Calling themselves Whale-SETI, the team is made up of an amalgamation of members from the Alaska Whale Foundation and the University of California Davis’ SETI Institute; their goal is to develop machine-learning programs and techniques that will be used to search for signs of extraterrestrial intelligence by developing ways to communicate with non-human intelligences here on Earth that are just as familiar to us as they are alien, such as humpback whales.

On August 19, 2021, the team had a chance encounter near Five Fingers in Frederick Sound, Alaska, with a female humpback whale nicknamed ‘Twain’ that appeared near their research vessel Glacier Seal. After hearing a recording of a whale call known to be a greeting that was broadcast from the boat’s underwater speakers, Twain approached the ship and began what amounted to a conversation with the human researchers that lasted for twenty minutes.

“We believe this is the first such communicative exchange between humans and humpback whales in the humpback ‘language,’” claimed lead study author Dr. Brenda McCowan, a professor at University of California, Davis.

Although Twain responded to the pre-recorded calls as if she were conversing with her human visitors, the conversation was somewhat one-sided, as the meaning behind the vocalizations, body movements and timed blows at the surface are still mostly a mystery to the researchers; however, they have been able to determine that these elements are key to the exchange of information between whales, and are using AI to try to decode what these communications might mean.

Despite the fact that both humans and humpback whales are both intelligent mammals, it might be hard to find two reasonably intelligent species that are more alien from one-another: modern-day cetaceans are the descendants of a land-based ungulate that first dipped its hooves in the water roughly 50 million years ago, at a time when the species that would eventually evolve into humans was still a tiny, rodent-like creature.
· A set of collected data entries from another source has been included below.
Simulation summary

At the RPBE-D3//r2SCAN+rVV10 level, propane adsorbed on hydroxylated α-Al2O3(0001), with 15.3 bridging OH per nm² (molecular adsorption, coverage 0.73 nm⁻²) (remark: not checked against measurements) shows an adsorption energy, negative when adsorption is favourable of -0.39 eV.
At the ωB97M-V//ωB97X-D3(BJ) level, the gas-phase ion-pair formation e⁻ + MnCl → Mn⁺ + Cl⁻ + e⁻ (remark: not checked against measurements) shows a thermochemical onset at 0 K of 7.31 eV.
According to binary-encounter-Bethe (BEB) theory on Hartree-Fock orbitals with an ωB97M-V threshold, gaseous Ir(MeCp)(C2H4)2 (name: bis(ethylene)(methylcyclopentadienyl)iridium) (remark: not checked against measurements; Hartree-Fock's electronic state may differ from DFT's) has a peak electron-impact total ionization cross section (TICS) of 30.0 Å² and a peak position of the electron-impact ionization cross section of 74 eV.
At the CCSD(T) with measured sublimation enthalpies level, the reaction MoO2I2(g) + 2 N2H4(g) → Mo(s) + 2 H2(g) + 2 N2(g) + 2 H2O(g) + 2 I(g) shows a reaction enthalpy at 298 K of -0.27 eV.
At the r2SCAN+rVV10 level, Hf$_{0.5}$Zr$_{0.5}$O$_{2}$ in the monoclinic P21/c phase with cation-site fractions of 6.25% Gd and 6.25% Ga and a compensating O-site vacancy fraction of 3.12% (fully relaxed Hf$_{14}$Zr$_{14}$Gd$_{2}$Ga$_{2}$O$_{62}$ supercell, one special quasi-random structure) shows an average Z*$_{Born}$(Gd) of 3.98 e, an average Z*$_{Born}$(Hf) of 5.09 e, an average Z*$_{Born}$(Zr) of 5.22 e, an average Z*$_{Born}$(Ga) of 3.48 e and an average Z*$_{Born}$(O) of -2.57 e.
According to r2SCAN molecular dynamics, a recoiling O atom in HfO2 (monoclinic baddeleyite structure, axes a < b < c, β = 99°, bonded to 3 Hf, 192-atom cell at 0 K, kicked along [-1 -0.35 0.36], 68° from pointing at a bonded neighbour, on a line that passes 0.8 Å from the Hf atom 3.5 Å ahead, one trajectory after a recoil of 35.7 eV) has a kinetic energy of the primary knock-on atom at 27.79 fs of 5.35 eV, a kinetic energy of the primary knock-on atom at 41.91 fs of 1.27 eV, a kinetic energy of the primary knock-on atom at 62.29 fs of 0.70 eV, a kinetic energy of the primary knock-on atom at 93.77 fs of 0.45 eV, a kinetic energy of the primary knock-on atom at 139.63 fs of 0.58 eV and a kinetic energy of the primary knock-on atom at 211.29 fs of 0.48 eV.
According to transition-state theory on optB88-vdW//r2SCAN+rVV10, hexamethyldisilazane adsorbed on bare Ru(0001) surface (cell footprint 1.01 nm², gas pressure set to 10 Pa) (remark: not checked against measurements) has a log10(θ) at adsorption-desorption equilibrium for the intact molecule, 250 °C, reactions ignored of -5.0.
According to PBEsol on rescaled r2SCAN geometries, a free-standing 1.27 nm thick (111) film of CoSi (P213) (20 atomic layers, unlike faces with the top one Co-terminated and cut 0.71 Å above the next Si layer, 300 K, current along [1-21]) (remark: not checked against measurements; functionals differ widely on its moments) has a ballistic conductance per width G/W at -0.2 eV relative to the Fermi level of 3.61 G₀/nm, a ballistic conductance per width G/W at -0.1 eV relative to the Fermi level of 3.04 G₀/nm, a ballistic conductance per width G/W at +0.1 eV relative to the Fermi level of 2.55 G₀/nm and a ballistic conductance per width G/W at +0.2 eV relative to the Fermi level of 2.45 G₀/nm.
At the r2SCAN+rVV10 on rescaled r2SCAN geometries level, interstitial O in PtAl2 (Fm-3m) (under 1 bar of O2, if no compound forms) (remark: not checked against measurements; a lower, broken-up form of the interstitial isn't counted; beyond the dilute limit, so only a formal value) shows a log₁₀ c$_{eq}$ (dissolved O atoms per host atom, T = 100 °C) of 19.9, a log₁₀ c$_{eq}$ (dissolved O atoms per host atom, T = 400 °C) of 9.4 and a log₁₀ c$_{eq}$ (dissolved O atoms per host atom, T = 800 °C) of 4.6.
At the DD-PBE0 level, H_i in a-Ga-Zn-O (Ga:Zn = 1:2) (156-atom model no. 7, E$_{F}$ = E$_{CBM}$, chemical potential from ½H$_{2}$) (remark: a learned potential made the glass; not checked against measurements) shows a min. E$_{f}$ over sites (charge state +1) of -0.44 eV and a minimum formation energy across sites in the -1 charge state, excluding non-hydride configurations at -1 of -0.41 eV.
At the DFT-r2SCAN level, AlCu$_{3}$ (Pmmn) (in the setting with a < b) (remark: not checked against measurements) shows a product of bulk resistivity and electron mean free path for current along a, with constant mean free path of 6.81 ×10⁻¹⁶ Ω m², a resistivity–mean free path product for transport along b, constant-λ approximation of 8.54 ×10⁻¹⁶ Ω m², a (ρ₀λ)_c, constant mean free path of 7.94 ×10⁻¹⁶ Ω m² and a ρλ averaged over directions at constant λ of 7.69 ×10⁻¹⁶ Ω m².
According to RPBE on r2SCAN geometries, Mo on Al's site in Ti2AlN (P63/mmc) (remark: not checked against measurements) has a defect formation energy of dissolved Mo, chemical potentials fixed by bulk Mo and bulk Al of 1.33 eV.
At the r2SCAN+rVV10 level, the reaction Si-N + H2 → Si-H + H-N of one molecule with one Si-N bond in non-crystalline Si$_{2}$N$_{2}$O (one typical 1.73 Å Si–N bond, bonded neighbours: 1 O and 3 N for the target Si, 3 Si for the outgoing N, whose back-bonds lie at 86° and 119° to the bond) (remark: a learned potential made the glass; other bonds change too; the highest of 3 saddles; rough, as the saddle's unstable mode wasn't resolved; the attacked bond doesn't fully break) shows a zero-point correction to E$_{TS}$, with the free gas and the empty glass as reference of 0.27 eV.
At the ωB97M-V//ωB97X-D3(BJ) level, the reaction CoF$_{2}$(OH)⁺(g) → CoF$_{2}$(g) + OH⁺(g) (remark: not checked against measurements; a ground state's spin is unsure) shows a dissociation energy D_0 of 3.40 eV.
At the PBE0-D3(BJ)//ωB97X-D3(BJ) level, dissociative electron ionisation of isolated In(OSiH$_{3}$) (products: In⁺, SiH$_{3}$O, 2 e⁻) (remark: not checked against measurements) shows a thermochemical onset at 0 K of 10.08 eV.
According to rev-vdW-DF2, the reaction Co(Me-amd)2* + O* → Co(CH3NC(CH3)NCH2)(Me-amd)* + OH* on Co(0001) (Me-amd: N,N'-dimethylacetamidinate) (remark: this method missed its lab check) has a barrier height from the separately adsorbed reactants of 1.15 eV.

The common ancestor between our respective species existed much earlier than this, meaning that humpback whales are more closely related to modern day hippopotamuses than they are humans.

This example of parallel evolution involving what appears to be two distinct, yet somehow compatible, intelligences may offer us a way of developing communication methods with extraterrestrial intelligences that may have developed under evolutionary conditions similar to ours—hence the interest of a SETI organization in communicating with a more readily-accessible intelligence such as humpback whales—especially in regards to the exchange of information that may extend beyond methods that we might take for granted.

“Because of current limitations on technology, an important assumption of the search for extraterrestrial intelligence is that extraterrestrials will be interested in making contact and so target human receivers,” noted Dr. Laurance Doyle, a research team member from the SETI Institute, referring to the possibility that because many human-made noises have only appeared very recently in the evolutionary path of terrestrial cetaceans, they may seem to be too alien to properly register in the minds of some species; this suggests that due to the differences in how our respective minds might work, someone from another world may be trying to communicate in a way we mightn’t recognize as such, and vice-versa.

“This important assumption is certainly supported by the behavior of humpback whales,” Doyle notes.